Abstract

Exploration of law’s role in the ‘war on terror’ frequently focuses on normative problems of lawlessness (‘anomie’). By contrast, empirically driven socio-legal analyses offer the possibility of charting degrees of juridification of the exception. But if exception is defined largely by departure from quotidian legal standards, juridification raises problematic issues for the norm-exception relationship.Analysis of this relationship invariably focuses on initial trajectory: from norm to exception. This paper examines the opposite trajectory, from exception to norm, mapping this shift using original empirical data from Northern Ireland’s jury-less ‘Diplock courts’ (whose functions bears comparison with the US Military Commissions established post 9/11).

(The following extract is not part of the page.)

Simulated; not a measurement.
{"material": "amorphous Ta₂O₅", "defect": "interstitial Ti", "method": "These results are calculated by density functional theory, in the hybrid HSE06 unless a key names another functional. The film is modelled by 6 periodic cells, with no surface, which were chosen from 8 for a low energy and a wide gap. First the learned potential PET-MAD-S 1.6 quenched them from the melt at about 70 K/ps, with springs to keep hot anions from pairing. r²SCAN then aged each by keeping whichever of over 100 local disturbances lowered it, and r²SCAN+rVV10 relaxed it to zero stress. Plain r²SCAN then relaxed its atoms once more. Each site is a random hollow of a cell. The film only relaxes about the defect, and isn't melted or annealed with it, so an impurity that was there during growth may be bonded otherwise. The search can move the defect by a bond or more, and to another place at each charge. Our plane-wave PAW DFT code relaxed each charge at fixed volume and spin, first in r²SCAN (500 eV) from distorted starts and from the neighbouring charges' structures, and then in HSE06 (450 eV) from the best of those, at Γ. Spin–orbit coupling and zero-point motion are left out. Charged cells have Kumagai and Oba's correction, and vertical levels that of Gake et al., both in our own code, with the film's dielectric constants from perturbation theory in r²SCAN, at Γ in one to three of its cells.", "known_error": "In our tests, mostly on vacancies, H and main-group guests in oxides and nitrides, a site's thermodynamic level in HSE06 moved by 0.05 eV in VASP at the same structures (root mean square), by 0.2 in a cell four times as large, and by 0.2 with 60% more starts, which moved a mean of six sites by 0.1. Most hardly moved, and a few by 1 eV or more. Those starts moved HSE06's vertical levels by 0.4 eV, and formation energies in both HSE06 and r²SCAN by 0.2, apart from two sites in Si₃N₄. Where we compared them, HSE06's gaps of such cells lay from about 1.5 eV under measured ones (SiO₂ and AlN) to about 1 over (Nb₂O₅), so whether a level near an edge is in a real film's gap isn't settled.", "check_against_measurements": "In HSE06, eleven vertical levels in amorphous oxides were 0.9 eV from measured absorption, photoemission and detrapping energies (root mean square), which misses our bar of 0.6, though an absorption also has the attraction that these leave out. The error in a change was 1.2 eV, against 2.1 for predicting none. HSE06's thermodynamic levels in two silicate glasses failed against redox potentials in melts: under 80% of pairs were in order, and changes were worse than predicting none. A melt compensates each charge and these cells don't, and the errors follow the defect's charge, by about 1 eV for each unit.", "definitions": "A level is the Fermi level at which two relaxed charges are equal in energy, whatever barrier lies between them. A vertical level keeps the atoms of its first charge, and has no attraction between electron and hole. Each method's edges are its own highest filled and lowest empty levels of the same cell with nothing added. They can be tail states, and they and the film's own traps can lie on the miscoordinated atoms that a fast quench leaves. U is the level at which a charge gains an electron less that at which it loses one. It is given only at sites where every carrier is on or beside the defect, and the spin on the Ti changes in both steps with no bond between anions made or broken, so its mean needn't be the difference of the mean levels. A carrier counts as spread if under about half of it lies in a sphere of 15 atoms' volume. So small a cell can't hold a shallow, hydrogen-like state. A state with no unpaired electron is spin-restricted. Each method has its own state of each charge, which is the lowest that it found, except that one with a spread carrier has to be 0.7 eV lower to count, and one with a carrier trapped elsewhere 0.5 eV. Charges that weren't tried can be lower, as the film itself can trap further carriers. A bond is any contact within 0.45 Å of the covalent radii's sum that no third atom bridges at over 80°. Formation energies have the Fermi level at the method's own valence edge, and exchange atoms with ω-Ti. They leave out what the glass itself gained, where undoing the defect shows a gain. If the Ti held all the change, its formal valence would be the charge. An atom's spin or share is that in its Voronoi cell.", "charges_tried": ["+4", "+3", "+2", "+1", "0"], "site": "6 of 6", "place_angstrom": [2.71, 5.14, 0.95], "the_host_cells_atoms_by_number_of_bonds_in_r2scan": {"O": {"2": 54, "3": 21}, "Ta": {"4": 1, "5": 9, "6": 18, "7": 2}}, "structure_before_relaxing_made_from_the_r2scan_host": {"lattice_angstrom": [[11.771, -0.259, -0.158], [-0.258, 11.714, 0.072], [-0.147, 0.063, 10.835]], "positions_angstrom": {"O1": [6.88, 5.65, 2.78], "O2": [3.8, 0.93, 8.19], "O3": [10.75, 1.14, 3.87], "O4": [6.19, 8.53, 7.12], "O5": [8.62, 11.17, 3.33], "O6": [0.07, 5.25, 7.31], "O7": [11.25, 5.93, 4.68], "O8": [5.7, 2.17, 9.89], "O9": [7.59, 6.25, 7.73], "O10": [4.79, 5.9, 7.98], "O11": [0.36, 3.97, 9.86], "O12": [8.88, 4.71, 0.42], "O13": [8.34, 9.63, 6.53], "O14": [4.68, 4.22, 3.54], "O15": [10.03, 8.7, 3.91], "O16": [6.92, 3.32, 1.42], "O17": [3.72, 3.0, 0.75], "O18": [0.02, 7.33, 10.18], "O19": [7.99, 8.76, 2.0], "O20": [2.47, 4.02, 6.28], "O21": [2.38, 10.32, 9.46], "O22": [5.54, 10.63, 3.24], "O23": [1.29, 1.76, 7.26], "O24": [2.24, 11.01, 6.67], "O25": [1.93, 5.25, 3.95], "O26": [4.18, 1.75, 5.39], "O27": [5.2, 10.63, 8.81], "O28": [0.22, 9.36, 5.98], "O29": [8.71, 3.28, 3.51], "O30": [5.91, 9.42, 0.52], "O31": [2.63, 3.12, 8.89], "O32": [11.24, 0.87, 9.79], "O33": [4.19, 6.58, 5.5], "O34": [7.0, 7.18, 4.82], "O35": [10.67, 11.43, 1.7], "O36": [6.95, 1.12, 4.34], "O37": [3.32, 9.97, 1.47], "O38": [2.08, 2.46, 3.25], "O39": [4.24, 0.28, 0.14], "O40": [1.94, 1.11, 10.06], "O41": [7.75, 3.27, 7.35], "O42": [1.88, 0.48, 1.67], "O43": [-0.07, 3.37, 5.35], "O44": [5.27, 11.01, 6.23], "O45": [9.28, 1.61, 5.73], "O46": [8.77, 1.92, 9.84], "O47": [9.37, 9.86, 0.3], "O48": [9.12, 7.62, 10.1], "O49": [10.74, 8.2, 1.55], "O50": [4.25, 6.86, 3.08], "O51": [7.81, 0.35, 7.66], "O52": [9.7, 5.87, 2.59], "O53": [6.9, 6.97, 10.6], "O54": [10.74, 9.3, 8.57], "O55": [1.86, 6.74, 6.01], "O56": [1.03, 7.52, 3.08], "O57": [8.87, 1.57, 1.63], "O58": [0.51, 10.06, 0.28], "O59": [6.21, 4.84, 5.71], "O60": [0.43, 10.75, 3.52], "O61": [9.99, 5.4, 8.98], "O62": [2.64, 8.86, 4.65], "O63": [4.86, 3.24, 7.58], "O64": [4.79, 1.31, 2.74], "O65": [1.16, 0.84, 4.98], "O66": [9.68, 7.58, 6.49], "O67": [11.65, 2.16, 1.5], "O68": [6.76, 0.35, 0.83], "O69": [10.55, 11.29, 6.5], "O70": [6.91, 4.48, 9.39], "O71": [3.49, 8.67, 7.61], "O72": [2.02, 6.32, 8.67], "O73": [3.15, 11.3, 4.21], "O74": [10.78, 2.15, 7.67], "O75": [7.52, 9.66, 9.23], "Ta76": [7.51, 8.73, 10.9], "Ta77": [8.28, 4.61, 2.24], "Ta78": [7.33, 2.0, 0.21], "Ta79": [5.55, 5.86, 4.2], "Ta80": [9.51, 9.79, 2.37], "Ta81": [8.82, 1.89, 7.7], "Ta82": [6.67, 10.31, 7.66], "Ta83": [0.74, 2.27, 9.05], "Ta84": [7.74, 7.66, 6.42], "Ta85": [3.79, 2.84, 2.63], "Ta86": [1.61, 10.39, 4.97], "Ta87": [8.26, 5.8, 9.72], "Ta88": [5.14, 0.19, 4.53], "Ta89": [2.67, 7.04, 4.08], "Ta90": [10.46, 1.18, 0.57], "Ta91": [0.7, 1.01, 3.05], "Ta92": [11.39, 1.3, 5.82], "Ta93": [3.27, 2.45, 6.86], "Ta94": [0.82, 4.99, 5.5], "Ta95": [3.26, 6.86, 7.36], "Ta96": [0.15, 5.69, 9.08], "Ta97": [8.71, 1.35, 3.82], "Ta98": [3.45, 10.6, 8.03], "Ta99": [10.39, 9.36, 6.75], "Ta100": [3.81, 2.0, 9.96], "Ta101": [5.1, 10.8, 1.44], "Ta102": [10.8, 8.6, 10.43], "Ta103": [10.94, 7.14, 3.25], "Ta104": [6.14, 4.61, 7.6], "Ta105": [2.13, 10.98, 0.42], "Ti106": [2.71, 5.14, 0.95]}}, "gap_in_hse06_ev": 4.88, "gap_in_r2scan_ev": 3.79, "levels": [{"charges": "+4/+3", "above_valence_edge_in_hse06_ev": 2.25, "below_conduction_edge_in_hse06_ev": 2.63, "above_valence_edge_in_r2scan_ev": 1.77}, {"charges": "+3/+2", "above_valence_edge_in_hse06_ev": 3.98, "below_conduction_edge_in_hse06_ev": 0.9, "above_valence_edge_in_r2scan_ev": 3.03}, {"charges": "+2/+1", "above_valence_edge_in_hse06_ev": 3.95, "below_conduction_edge_in_hse06_ev": 0.93, "above_valence_edge_in_r2scan_ev": 3.16}, {"charges": "+1/0", "above_valence_edge_in_hse06_ev": 4.79, "below_conduction_edge_in_hse06_ev": 0.09, "above_valence_edge_in_r2scan_ev": 3.8}, {"charges": "+3/+1", "above_valence_edge_in_hse06_ev": 3.96, "below_conduction_edge_in_hse06_ev": 0.91, "above_valence_edge_in_r2scan_ev": 3.09}], "vertical_levels": [{"from_charge": "+4", "to_charge": "+3", "above_valence_edge_in_hse06_ev": 3.58, "below_conduction_edge_in_hse06_ev": 1.3}, {"from_charge": "+3", "to_charge": "+4", "above_valence_edge_in_hse06_ev": 0.94, "below_conduction_edge_in_hse06_ev": 3.94}, {"from_charge": "+2", "to_charge": "+3", "above_valence_edge_in_hse06_ev": 2.52, "below_conduction_edge_in_hse06_ev": 2.36}, {"from_charge": "+1", "to_charge": "+2", "above_valence_edge_in_hse06_ev": 3.39, "below_conduction_edge_in_hse06_ev": 1.48}, {"from_charge": "0", "to_charge": "+1", "above_valence_edge_in_hse06_ev": 3.91, "below_conduction_edge_in_hse06_ev": 0.97}], "u_by_charge_in_hse06_ev": {"+3": 1.73, "+2": -0.03, "+1": 0.84}, "states_in_hse06": [{"charge": "+4", "unpaired_electrons": 0, "lowest_of_the_charges_tried_at_fermi_levels": "below 2.25 eV", "formation_energy_in_r2scan_ev": -12.03, "correction_included_in_hse06_ev": 2.18, "bonds_of_the_added_Ti": "O at 1.78, O at 1.87, O at 1.97, O at 1.99, O at 2.02 Å", "other_minima": [{"uncorrected_energy_over_this_in_hse06_ev": 0.24, "unpaired_electrons": 0}], "unpaired_electrons_tried_in_either_method": [0], "starts": {"HSE06": 2, "r²SCAN": 11}, "largest_force_ev_per_angstrom": 0.046, "relaxed_positions_of_atoms_that_moved_over_0.15_angstrom": {"O1": [6.91, 5.48, 2.8], "O2": [3.57, 0.99, 8.0], 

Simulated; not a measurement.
{"formula": "KHoW2O8", "space_group": "C2/c", "property": "lattice thermal conductivity", "of": {"temperature_K": 300}, "method": {"name": "the phonons' Boltzmann equation with three-phonon, four-phonon and isotope scattering, and wave-like tunnelling between branches, on forces from r²SCAN", "program": "Our DFT code, phono3py 4.13 and FourPhonon 1.3, with our own scripts for the force constants", "known_error": "In our test of r²SCAN near 300 K on 44 crystals that are bonded in three dimensions, it lay typically 13% above single crystals' measured values and 50% above polycrystals', and one in ten was off by a factor of 2."}, "notes": ["The crystal is taken as perfectly ordered, and any mixing of its elements on one kind of site, as in a solid solution, would usually lower the conductivity, and greatly if their masses differ widely.", "The conductivity is a mean over directions, for the perfect lattice as it is at 0 K, whether or not that survives to this temperature.", "The force constants were fitted to the forces in 70 randomly displaced supercells, with Born charges found by perturbation theory in our DFT code with r²SCAN.", "The strongest bonds set the cubic forces' share, which says little of a loosely held atom.", "The carriers' medians are weighted by the heat that each mode carries, and that of the free path needn't be the product of the other two. These medians follow whichever modes still carry the heat, so more scattering can raise them.", "Branches are counted from the lowest at each wavevector.", "The phonons' mesh has 250 wavevectors, and a listed mode's share of the heat is that of all its equivalent wavevectors together. The modes nearest Γ also stand for the longer waves that the mesh misses, so their shares, and those of the lowest frequencies, depend on the mesh.", "Tunnelling between branches is in the conductivity, and is left out of the shares of the heat and of the medians.", "The 4f levels of Ho, which scatter phonons and hold heat in a real crystal, are left out.", "Wavevectors q are in the reciprocal axes of the conventional cell. After ≡ comes the shortest equivalent one.", "Our tests of these vibrations against measurement had no crystal with a partly filled 4f shell in the core.", "The values leave out spin–orbit coupling.", "The remaining notes are on the crystal's structure and ground state.", "Ho is calculated as trivalent, with its 4f electrons held in the core, so their moment and levels are left out. Its PAW file is pslibrary's, regenerated with an added f projector that was set by agreement with VASP.", "The gap in r²SCAN is usually too narrow, but the 4f levels that are left out, above all Pr's and Tb's, can really lie inside a wide gap, and make the real one narrower still.", "The ground state's values with spin–orbit coupling are our DFT code's without it, plus the changes that VASP finds in r²SCAN, since our DFT code can't add it with our PAW files that hold 4f electrons in the core."], "caution": "Some of these results are doubtful; see the notes after them.", "values": {"conductivity_W_per_m_K": 2.6, "conductivity_by_axis_W_per_m_K": {"a": 2.3, "b": 2.1, "c": 3.2}, "principal_conductivities_W_per_m_K": [2.1, 2.2, 3.4], "isotopically_pure_conductivity_W_per_m_K": 2.6, "conductivity_in_100_nm_grains_W_per_m_K": 2.1, "conductivity_by_axis_within_one_100_nm_grain_W_per_m_K": {"a": 2.0, "b": 1.5, "c": 2.8}, "frequency_below_which_heat_is_carried_in_100_nm_grains_cm-1": {"50%": 64, "90%": 350}, "percent_of_heat_by_the_lowest_three_branches_in_100_nm_grains": 57, "lattice_thermal_diffusivity_mm2_per_s": 1.1, "isochoric_heat_capacity_MJ_per_m3_K": 2.4, "heat_carriers": {"median_free_path_nm": 14, "median_speed_km_per_s": 2.3, "median_lifetime_ps": 6.1, "percent_of_heat_capacity_that_carries_half_the_heat": 1.2}, "frequency_below_which_heat_is_carried_cm-1": {"50%": 55, "90%": 319}, "percent_of_heat_by_frequency_cm-1": {"0 to 50": 44, "50 to 100": 28, "100 to 150": 8, "150 to 200": 3, "200 to 250": 3, "250 to 300": 3, "300 to 350": 3, "350 to 400": 2, "400 to 450": 1, "over 450": 5}, "percent_of_heat_by_branch": {"1": 16, "2": 28, "3": 21, "4": 4, "5": 2, "6": 1, "7 to 72": 29}, "modes_that_carry_the_most_heat": [{"branch": 3, "at": "q = (0, 1/5, 0)", "equivalent_wavevectors": 2, "frequency_cm-1": 32, "speed_km_per_s": 4.9, "lifetime_ps": 35, "percent_of_heat": 5.4}, {"branch": 2, "at": "q = (1/5, 1/5, 0)", "equivalent_wavevectors": 4, "frequency_cm-1": 27, "speed_km_per_s": 2.5, "lifetime_ps": 37, "percent_of_heat": 3.5}, {"branch": 3, "at": "q = (1/5, 0, 0)", "equivalent_wavevectors": 2, "frequency_cm-1": 40, "speed_km_per_s": 4.8, "lifetime_ps": 12, "percent_of_heat": 2.5}, {"branch": 2, "at": "q = (0, 1/5, 0)", "equivalent_wavevectors": 2, "frequency_cm-1": 19, "speed_km_per_s": 2.8, "lifetime_ps": 42, "percent_of_heat": 2.1}, {"branch": 3, "at": "q = (1/5, 1/5, −1/5)", "equivalent_wavevectors": 4, "frequency_cm-1": 51, "speed_km_per_s": 4.1, "lifetime_ps": 7.5, "percent_of_heat": 2.0}, {"branch": 3, "at": "q = (1/5, 1/5, 0)", "equivalent_wavevectors": 4, "frequency_cm-1": 48, "speed_km_per_s": 4.4, "lifetime_ps": 6.7, "percent_of_heat": 1.9}, {"branch": 1, "at": "q = (1/5, 1/5, 0)", "equivalent_wavevectors": 4, "frequency_cm-1": 26, "speed_km_per_s": 2.7, "lifetime_ps": 17, "percent_of_heat": 1.8}, {"branch": 3, "at": "q = (1/5, 0, −1/5)", "equivalent_wavevectors": 2, "frequency_cm-1": 40, "speed_km_per_s": 4.5, "lifetime_ps": 8.9, "percent_of_heat": 1.8}], "heat_capacity_weighted_anharmonic_linewidth_percent_of_frequency": 2.0, "cubic_forces_at_classical_thermal_displacements_percent_of_harmonic": 14, "four_phonon_percent_of_heat_carrying_phonons_scattering": 9, "tunnelling_percent_of_conductivity": 13}, "structure": {"cell": {"a": 10.626, "b": 10.318, "c": 7.532, "beta": 130.8}, "sites": [["K", "4e", 0, 0.2006, 0.25], ["Ho", "4e", 0, 0.7721, 0.25], ["W", "8f", 0.1971, 0.5005, 0.7362], ["O", "8f", 0.0235, 0.3914, 0.9701], ["O", "8f", 0.1252, 0.0816, 0.6883], ["O", "8f", 0.1916, 0.4238, 0.444], ["O", "8f", 0.2248, 0.1579, 0.1243]], "relaxed_in": "r²SCAN", "starting_structure": "a calculated one from the Materials Project"}, "ground_state": {"method": "r²SCAN", "program": "our DFT code", "energy_above_hull_meV_per_atom": 0, "magnetic_order_without_4f_moments": "none"}, "notes_on_the_results": {"notes": ["The direction of the lowest principal value lies along b.", "The conductivity would be 10% higher without four-phonon scattering, and unchanged in the relaxation-time approximation.", "Our own correction for the longest sound waves, which phono3py's mesh samples poorly, gives 12% of the conductivity.", "The grains' walls are taken to scatter every phonon. The conductivity in grains includes 0.33 W/(m K) of tunnelling, which was calculated again with the walls' scattering added to the modes' widths. The values by axis within one grain include tunnelling.", "Tunnelling isn't calculated again for the mean values without four-phonon scattering and with one isotope of each element, but is held at 0.33 W/(m K).", "By the fitted force constants, the lowest optical mode at Γ is 72 cm⁻¹, with 50% of its kinetic energy on Ho and 39% on W; and the lowest mode of the waves that double the cell, at the zone-boundary point q = (1, 0, 0) ≡ (0, 1, 0), is 33 cm⁻¹, with 53% of its kinetic energy on W, 28% on Ho and 18% on O. Under 40 cm⁻¹ the fit can be off by tens of cm⁻¹, and can hide a weak instability. A mode can be low because its atoms are heavy, so these shares needn't show which atom is held most loosely.", "A separate calculation of its harmonic spectrum, by frozen waves, found no imaginary mode at its own wavevectors."]}, "run_times": {"this_property": ["Drawing of randomly displaced supercells: 2 s on 4 vCPUs (Intel Xeon).", "Our DFT code, r²SCAN single point, 74 runs: from 6 s (72 atoms, 4 k-points) to 34 s (120 atoms, 6 k-points) on 16 vCPUs, summing to 19 min.", "Our DFT code, r²SCAN DFPT permittivity and Born charges with their ground state (24 atoms, 3×3×3 k-mesh, 4×4×4 k-mesh for the field's response in a reduced basis): 3.2 min on 16 vCPUs (AMD EPYC).", "phono3py and FourPhonon, phonon Boltzmann transport with three-phonon scattering and randomly sampled four-phonon processes, after a fit of force constants to given forces (24 atoms, 250 three-phonon q-points): 6.6 min on 16 vCPUs (AMD EPYC).", "Together these used 7.6 vCPU-hours."]}}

Exploring this trajectory challenges projections of a sealed norm-exception antinomy. Rather, processes of osmosis resulted in the ‘norm’ partly mirroring the exception’s legal contours and increasingly conforming to legal (albeit modified) expectations. Eventually, the exception hybridized with the new norm. The longitudinal dimension of the dataset (circa 400 cases spanning a twelve-year period, analyzed using SPSS) points to increasing juridification of the exception over time, suggesting a centripetal effect for law, supporting claims for a ‘compulsion of legality’. The contemporary special court increasingly provides a site of interaction of the secret and open states. That interaction is visible not only in the trial proper, but also in the interrogation room’s legal drama. Here the data support the juridification hypothesis, even if they also point to ‘pull-push’ battles over lawyers’ presence and the Northern Ireland/United Kingdom equivalent of Miranda rights – the ‘right to silence’.Analyzing detainees’ capacity to resist interrogation suggests critical time-lines, with confession unlikely once the line to exceptionality is crossed. Towards exception’s end, the data depict a counter-intuitive prolongation of interrogation. This suggests institutional imprinting or a substitution of extensive for earlier, possibly abusive, intensive interrogation. Overall, analysis exemplifies strategic use of empirical methodologies to explore otherwise inaccessible aspects of law’s role in conflicted state- and non-state interaction.